Try it:
Return the run of lines below that opens with the line containing "band gap 3.4 eV" and closes with the line containing "gap 8.699 eV", keeping each one exact.

Materials provided:
Computed values

* As4Se4Br3Cl (Cm, no. 8): r2SCAN+rVV10 calculated smallest direct gap 1.349 eV
* Sn2TaNbO7 (Cm), +2% uniaxial strain along [001]: DD-RSH-CAM calculated smallest direct gap 3.318 eV
* PdCdF6 (R-3, no. 148): DFT-HSE06 calculated smallest direct gap 3.920 eV
* Heusler TiFe2Sn: DFT-r2SCAN (remark: doubtful: the run may have ended in a false, metastable or unconverged electronic or spin state) calculated smallest direct gap 0.418 eV
* RhAlBr6 (C2, no. 5): DD-RSH-CAM calculated smallest direct gap 4.317 eV
* Sr2SnO2SeS (Cm, no. 8), +1% biaxial strain in (100), no Poisson relaxation: DFT-HSE06 calculated smallest direct gap 3.001 eV
* Sr2Bi2O7 (Imma, no. 74), under biaxial strain of -0.5% in the (010) plane: DFT-PBEsol calculated smallest direct gap 0.626 eV
* YInSe3 (P2_1/m, no. 11): DFT-HSE06 calculated smallest direct gap 2.222 eV, hole mass (harmonic mean over directions) 0.444 m_e
* YGa4N5 (I4/m, no. 87): DFT-r2SCAN calculated smallest direct gap 2.037 eV
* BaSiP2O8 (C2/m, no. 12), at 6 GPa: evGW@r2SCAN calculated smallest direct gap 9.171 eV
* Cs2K2Mg4SbP3 (I4mm, no. 107): DFT-HSE06 calculated smallest direct gap 1.917 eV
* boron nitride (Fmm2, no. 42), [001], [100] shear strain component = +6.75%: DFT (LDA) calculated smallest direct gap 4.423 eV; vs measured: BN (hexagonal (h-BN), P63/mmc): smallest direct gap 6.45 eV (film, doped, 300 K, photocurrent excitation spectroscopy)
* Cs2K2Cd2Te3Se (C2, no. 5): DFT-HSE06 calculated smallest direct gap 1.496 eV
* LiNbO3-type ZnSnO3 (R3c): PBEsol+U calculated smallest direct gap 1.462 eV; vs measured: band gap 3.4 eV
* TiAuAl (F-43m, no. 216), in the HfAuAl lattice: PBEsol+SOC calculated smallest direct gap 0.426 eV
* SnSbO2I (I4mm, no. 107): DFT-HSE06 calculated smallest direct gap 2.476 eV
* ZrFeRhGa (F-43m, no. 216): MS-B86bl calculated smallest direct gap 0.194 eV
* CsRbSeF6 (P3m1, no. 156): DD-RSH-CAM calculated smallest direct gap 8.699 eV
* γ-tellurium(IV) oxide, -3.6% strain applied along the [100] axis: r2SCAN+rVV10 calculated smallest direct gap 3.598 eV; vs measured: unstrained TeO2 (alpha-TeO2 (paratellurite), P41212): smallest direct gap 3.79 eV (powder, diffuse reflectance spectroscopy)
* K3MoO3F3 (R3, no. 146): PBE0-1/3 calculated smallest direct gap 7.155 eV
* Cu2ZnSnSe4 (I-42m), -2.4% uniaxial strain along [110]: HISS calculated smallest direct gap 1.185 eV, energy relative to the unstrained cell 3.810 meV/atom, uniaxial stress, positive in tension -2.160 GPa; vs measured: unstrained Cu2ZnSnSe4 (I-4): band gap 1.0 eV
* Be2Zn2TeSe3 (Pm, no. 6), under biaxial strain of +1% in the (100) plane: DFT-HSE06 calculated smallest direct gap 2.312 eV, energy relative to the unstrained cell 1.790 meV/atom, mean in-plane stress, positive in tension 1.397 GPa
* Ag3CuCl4 (I-42m, no. 121): DD-r2SCANH calculated smallest direct gap 3.123 eV
* Mg4ZnS3Se2 (R3m, no. 160): SCAN0 calculated smallest direct gap 4.274 eV
* alpha-plumbous oxide: DD-PBE0 calculated smallest direct gap 3.293 eV; vs measured: smallest direct gap 2.84 eV (300 K, optical absorption)
* In2Al5Sb4As3 (R3m, no. 160), at 3 GPa: GW (G0W0 from PBEsol) calculated smallest direct gap 1.270 eV
* ordered Hf0.5Zr0.5O2 (I-4m2, no. 119), under biaxial strain of +0.75% in the (001) plane: DD-r2SCANH calculated smallest direct gap 6.857 eV
* Ba2SrSO6 (Fm-3m, no. 225), at 1.5 GPa: sX-LDA calculated smallest direct gap 5.430 eV
* α-stannous sulfide (Pnma, no. 62), under biaxial strain of -1.5% in the (001) plane: GW (G0W0 from r2SCAN) calculated smallest direct gap 1.755 eV; vs measured: unstrained SnS (alpha-SnS, orthorhombic Pnma): smallest direct gap 1.39 eV (single crystal, 27 K, spectroscopic ellipsometry)
* CdHg3O4 (Pm), -2% biaxial strain in the (010) plane: DFT-r2SCAN calculated smallest direct gap 1.423 eV
* Sb4SSe3Te2 (R3m, no. 160): EV93 calculated smallest direct gap 0.479 eV
* ordered Ga0.25Al0.75As (P-43m, no. 215), under biaxial strain of -1.5% in the (001) plane: DFT-PBEsol calculated smallest direct gap 1.213 eV; vs measured: unstrained Ga0.25Al0.75As (alloy, F-43m): smallest direct gap 2.42 eV (300 K, Schottky barrier photoresponse)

Expected answer:
* LiNbO3-type ZnSnO3 (R3c): PBEsol+U calculated smallest direct gap 1.462 eV; vs measured: band gap 3.4 eV
* TiAuAl (F-43m, no. 216), in the HfAuAl lattice: PBEsol+SOC calculated smallest direct gap 0.426 eV
* SnSbO2I (I4mm, no. 107): DFT-HSE06 calculated smallest direct gap 2.476 eV
* ZrFeRhGa (F-43m, no. 216): MS-B86bl calculated smallest direct gap 0.194 eV
* CsRbSeF6 (P3m1, no. 156): DD-RSH-CAM calculated smallest direct gap 8.699 eV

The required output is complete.